Gorbachev added that “this alone is a good reason to actively invest in MySQL.”

Oracle MySQL can be run on Linux, Windows, Solaris and MAC OS X, but it’s true that Oracle has focused more attention to the Windows market.

“We are continuing to see it grow on Windows platforms,” said Monica Kumar, Oracle senior director of product marketing. “So, we’ve been working on making sure MySQL is a great fit on Windows.”

However, Kumar didn’t have any specific numbers on how many users run MySQL on Windows compared with Linux and other operating systems.

Oracle said that MySQL 5.5 could see performance improvements of up to 1,500% in read/write operations and up to 500% on read-only operations. Those results were realized by Oracle when running a common MySQL benchmark called SysBench. It compared running MySQL 5.5 over 5.1 on a four-socket Intel server running Windows Server 2008.

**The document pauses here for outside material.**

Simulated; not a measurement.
{"formula": "NaMgBeF5", "space_group": "C2/c", "property": "relaxed structure and formation energy", "method": {"name": "r²SCAN", "program": "dft", "known_error": "On oxides and halides in our tests, it missed measured formation enthalpies by 0.07 eV per atom and volumes by 1% on average. Its competing phases and elements may have used any of our builds. Put on one zero, their energies agreed within 0.13 meV per atom in nine of ten, but about one magnetic run in fifty ended in another state."}, "notes": ["A learned potential took the relaxation's first steps, and DFT finished it. No distortion of lower symmetry was looked for, except any that an order of spins or orbitals brings, so the crystal may be unstable against one.", "The hull is built from a list of measured and predicted phases of these elements, in the same method. Most of those were relaxed by a learned potential and then loosely by DFT, which in a few left the potential's cell as it was.", "A label such as F1 counts that element's sites, in the structure's order.", "The formation energy is relative to bcc Na, hcp Mg, hcp Be and F₂ molecules.", "Our list of phases has no other structure of this formula, so none was compared.", "The gap of a halide in r²SCAN is typically 25 to 35% too narrow, by our tests."], "values": {"formation_energy_eV_per_atom": -3.53, "energy_above_hull_meV_per_atom": 0, "cohesive_energy_eV_per_atom": 4.9, "band_gap_eV": 8.12, "gap_is_direct": false, "least_direct_gap_eV": 8.13, "density_g_per_cm3": 2.82, "volume_Å3_per_atom": 11.13, "magnetic_order": "none", "dimensions_of_bonding": 3, "is_polar": false, "nearest_neighbours_Å": {"Be–F": 1.56, "Mg–F": 1.9, "Na–F": 2.17}, "neighbours": {"Na": "7 F (5 at 2.17 to 2.38 and 2 at 2.72 Å) [2 more F at 3.16 Å]", "Mg": "6 F (2 at 1.90, 2 at 2.01 and 2 at 2.02 Å) [MgF₆ octahedron]", "Be": "4 F at 1.56 Å [BeF₄ tetrahedron, angles 105 to 112°]", "F1": "2 Mg at 1.90 Å (137° apart) and 1 Na at 2.17 Å", "F2": "1 Be at 1.56 Å, 1 Mg at 2.02 Å and 2 Na at 2.38 and 2.72 Å", "F3": "1 Be at 1.56 Å, 1 Mg at 2.01 Å and 1 Na at 2.34 Å"}, "shortest_distances_of_other_pairs_Å": {"Na–Be": 2.94, "Mg–Be": 3.23, "Na–Mg": 3.3, "Mg–Mg": 3.53, "Be–Be": 3.88, "Na–Na": 3.99}, "lowest_mixture_of_other_formulas": [{"formula": "NaBeF3", "space_group": "C2/c", "share_of_atoms": 0.625, "formation_energy_eV_per_atom": -3.33, "structure_is_by_analogy": true}, {"formula": "MgF2", "space_group": "P4_2/mnm", "share_of_atoms": 0.375, "formation_energy_eV_per_atom": -3.835, "structure_is_from": "the Materials Project"}], "energy_above_that_mixture_meV_per_atom": -10}, "structure": {"cell": {"a": 6.472, "b": 8.521, "c": 7.062, "beta": 113.82}, "sites": [["Na", "4e", 0, 0.3369, 0.25], ["Mg", "4a", 0, 0, 0], ["Be", "4e", 0, 0.6819, 0.25], ["F", "4e", 0, 0.0818, 0.25], ["F", "8f", 0.1058, 0.2121, 0.6325], ["F", "8f", 0.1772, 0.4295, 0.9081]], "relaxed_in": "r²SCAN", "before_relaxation": {"source": "a calculated one from the Alexandria database", "space_group": "C2/c", "cell": {"a": 6.618, "b": 8.645, "c": 7.196, "beta": 114.09}, "sites": [["Na", "4e", 0, 0.335, 0.25], ["Mg", "4a", 0, 0, 0], ["Be", "4e", 0, 0.681, 0.25], ["F", "4e", 0, 0.0801, 0.25], ["F", "8f", 0.1009, 0.2135, 0.6305], ["F", "8f", 0.1781, 0.4307, 0.9035]]}}, "notes_on_the_results": {"notes": ["Through its 7 F, Na shares edges with 2 Na, 4 Mg and 1 Be, and corners with 4 Be. Through its 6 F, Mg shares edges with 4 Na, and corners with 2 Mg (Mg–F–Mg 137°) and 4 Be. Through its 4 F, Be shares an edge with 1 Na, and corners with 4 Na and 4 Mg.", "The relaxed crystal is itself among the listed phases, one from Alexandria.", "No moments survive from a start with parallel spins.", "The band gap is indirect, from a point near k = (0.32, 0, −0.18) to Γ. The least direct gap lies at Γ. Here k is in the reciprocal axes of the conventional cell."]}, "run_times": {"relaxation_and_ground_state": ["The learned potential PET-MAD, first guess at the structure, which DFT may not use (16 atoms): 12 s on 4 vCPUs (Intel Xeon).", "r²SCAN single point (16 atoms, 48 k-points, spin-polarised): 11 s on 4 vCPUs (Intel Xeon).", "r²SCAN single point (16 atoms, 245 k-points): 7 s on 16 vCPUs (AMD EPYC).", "r²SCAN relaxation (16 atoms, 48 k-points, 4 steps): 6 s on 16 vCPUs (AMD EPYC).", "r²SCAN single point with band energies (16 atoms, 48 k-points, bands at 115 k-points): 8 s on 16 vCPUs (AMD EPYC).", "r²SCAN single point with band energies (16 atoms, 48 k-points, bands at 15 k-points): 9 s on 4 vCPUs (AMD EPYC).", "Together these used 7.7 vCPU-minutes."]}}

Oracle also claimed up to 360% read/write and 200% read-only performance improvement on Linux platforms.

When Oracle bought Sun Microsystems early this year, it also took over control of MySQL. This left some MySQL users nervous that Oracle would eventually phase out MySQL in favor of its own database platform. A MySQL conference was being held at the time of the acquisition, and there were audible groans in the audience when the news was announced.

Kumar, however, said that end users should take a look at what Oracle has done with MySQL thus far before concluding anything.

“We are investing a lot of resources into MySQL, and I would like to have people actually look at the work we’ve done and not just say things based on preconceived notions,” she said.

Meanwhile, Oracle is working to better integrate Oracle Database and MySQL, mainly through management tools such as its Oracle Enterprise Manager. Tomas Ulin, Oracle vice president of engineering for MySQL, said Oracle Enterprise Manager will be able to manage MySQL sometime in the next 18 months.

When asked what Oracle is doing to prevent Oracle MySQL users from moving to other MySQL forks – such as one called MariaDB being developed by Monty Widenius, the main author of the original MySQL database – Ulin pointed to Oracle’s workforce.

“We’re a large engineering team and we’re making a huge investment in the MySQL database,” he said.